- [Text section]
---+---

So how do we recommend you compare and decide among dissimilar assets? The answer is that we don’t compare them one against the other in the conventional sense. We choose the sets of projects that, together, give us the best chance of achieving all of our goals in all of the time frames of interest. All projects compete for funds, but not as directly as a ranking would indicate. The competition involved in building a portfolio is much more like that in making a team than in running a race. Yes, players compete to see who will fill which roles, and some will be starters while others will end up as role players or back-ups, while others are cut completely. Still, each player does not compete directly with every other player. The coaches select the players that they believe, together, have the best chance of winning. And the selection is not the end of the process. The games still have to be played, and during the course of the season injured players are replaced, new starters will emerge, and the team wins and loses based on a combination of skill, planning, and chance.
In a portfolio system, we select investments on the basis of how they help us achieve our desired overall performance. Real companies in the real world typically have a number of different performance expectations or aspirations over a number of time periods. It is not unusual, for example, to have performance goals that cover, say, earnings, cash flow, and production. There are also resource goals: capital spending limits must be honored, debt covenants maintained, etc. These goals generally must be met year by year; in most situations, investors are wary of promised performance sometime in the future with no intervening milestones along the way. The trick of choosing among dissimilar projects is to choose the combinations of projects that allow us to maximize our chances of meeting all of our goals in every specified time period. Generally, this will mean a mix of projects that generate short, medium and long-term results that aggregate into a cohesive and successful whole.
Instead of thinking about projects falling into rank order by some single criteria, we instead think in terms of sets of projects that work together to most efficiently achieve the performance our stakeholders expect. Ultimately, the best combination is entirely dependent upon factors such as the performance expectations that the company has set with its stakeholders, the size and financial shape of the company, and the status of previous investments.
When we have a number of projects to choose among and we are evaluating the results using a number of metrics over a number of years, it becomes quite difficult to perform the required balancing act without help from computer methods. Linear programming techniques allow us vary a number of inputs to find the maximum (or minimum) value of one variable while placing constraints on a large number of others. This method is ideal for our portfolio exercise, where we want to vary which projects are chosen and when, in order to maximize value, subject to a number of constraints on performance and on resources. Linear programming allows us to approach portfolio management from the point of view of goal seeking: finding portfolio combinations that meet all of our goals in all time periods of interest.
We sometimes see resistance to the idea that ranking on value is not the best way to choose a portfolio; especially from recent graduates of business schools or MBA programs. Perhaps some of this confusion comes from the doctrine, often repeated in academic circles, that the firm’s sole goal should be the maximization of shareholder value. While this is more or less true (within ethical and legal boundaries, of course) it does not follow that NPV and shareholder value are equivalent. Shareholder value is best measured by sustained stock performance (growth plus income). Certainly the value of the assets is an important component of stock price, but equally important is sustained performance over a number of different measures, in line with company promises and forecasts. There is usually little in an annual report that encourages or allows a traditional long-term cash flow analysis. Investors and analysts must look to other measures to infer value and management competence.

---+---

- [Exercise] In one to three sentences, explain why the text on choosing a project portfolio considers linear programming ideal for the portfolio exercise.

---+---

Crystal & Space group & Functional & Shear modulus G [GPa] & Young's modulus [GPa] & experiment \\
\hline
zinc-blende GeSi & - & r²SCAN & 64 & 153 & - \\
orthorhombic RhNi2P & Cmcm & r²SCAN & 76 & 205 & - \\
orthorhombic GaFe2Y & Pmma & r²SCAN & 55 & 136 & - \\
monoclinic AlP3O9 & Cc & r²SCAN+rVV10 & 66 & 154 & - \\
triclinic SnAgF6 & P-1 & r²SCAN & 14 & 35 & - \\
Hf6CoGa2 & P-62m & r²SCAN & 68 & 173 & - \\
tetragonal FeTi3As2 & P-4m2 & r²SCAN & 61 & 160 & - \\
L12 Ti3Al & Pm-3m & r²SCAN & 68 & 169 & Ti3Al (P63/mmc): shear modulus 59 GPa; Ti3Al (α2, P63/mmc): Young's modulus 145 GPa \\
monoclinic Sn2MnLu2 & C2/m & r²SCAN & 43 & 109 & - \\
monoclinic WNiO4 & P2/c & r²SCAN+U & 75 & 196 & - \\
tetragonal Cu2CaO2 & I41/amd & r²SCAN+rVV10 & 33 & 89 & - \\
hexagonal Sn3AgHf5 & P63/mcm & r²SCAN & 61 & 157 & - \\
tetragonal Li2GeVO5 & P4/nmm & r²SCAN & 56.2 & 143 & - \\
tetragonal MnCd2Te3 & I-4m2 & r²SCAN & 14 & 37 & - \\
hexagonal AlNiZr & P-62m & r²SCAN & 77 & 197 & - \\
orthorhombic IrLaO3 & Pnma & r²SCAN & 55 & 150 & - \\
orthorhombic Zr3Nd2O8Cl2 & Pbcn & r²SCAN+rVV10 & 41 & 104 & - \\
cubic MgNaH3 & - & r²SCAN & 32 & 75 & - \\
triclinic CuDy2Ge4O12 & P-1 & r²SCAN & 44 & 116 & - \\
orthorhombic InGeAs & Imm2 & r²SCAN+rVV10 & 34 & 87 & - \\
CrGeSbO6 & P-421m & r²SCAN+U & 115 & 293 & - \\
rhombohedral SrBa3N2F2 & R3m & r²SCAN & 26 & 67 & - \\
In5As3S3 & Pmm2 & r²SCAN+rVV10 & 15 & 39 & - \\
L21 ZnCo2Ge & - & r²SCAN & 85 & 221 & - \\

---+---

- [Result of this exercise] Linear programming techniques make it possible to vary a number of inputs to find the maximum or minimum value of one variable while placing constraints on a large number of others. This suits the portfolio exercise, where the aim is to vary which projects are chosen and when, in order to maximize value, subject to a number of constraints on performance and on resources.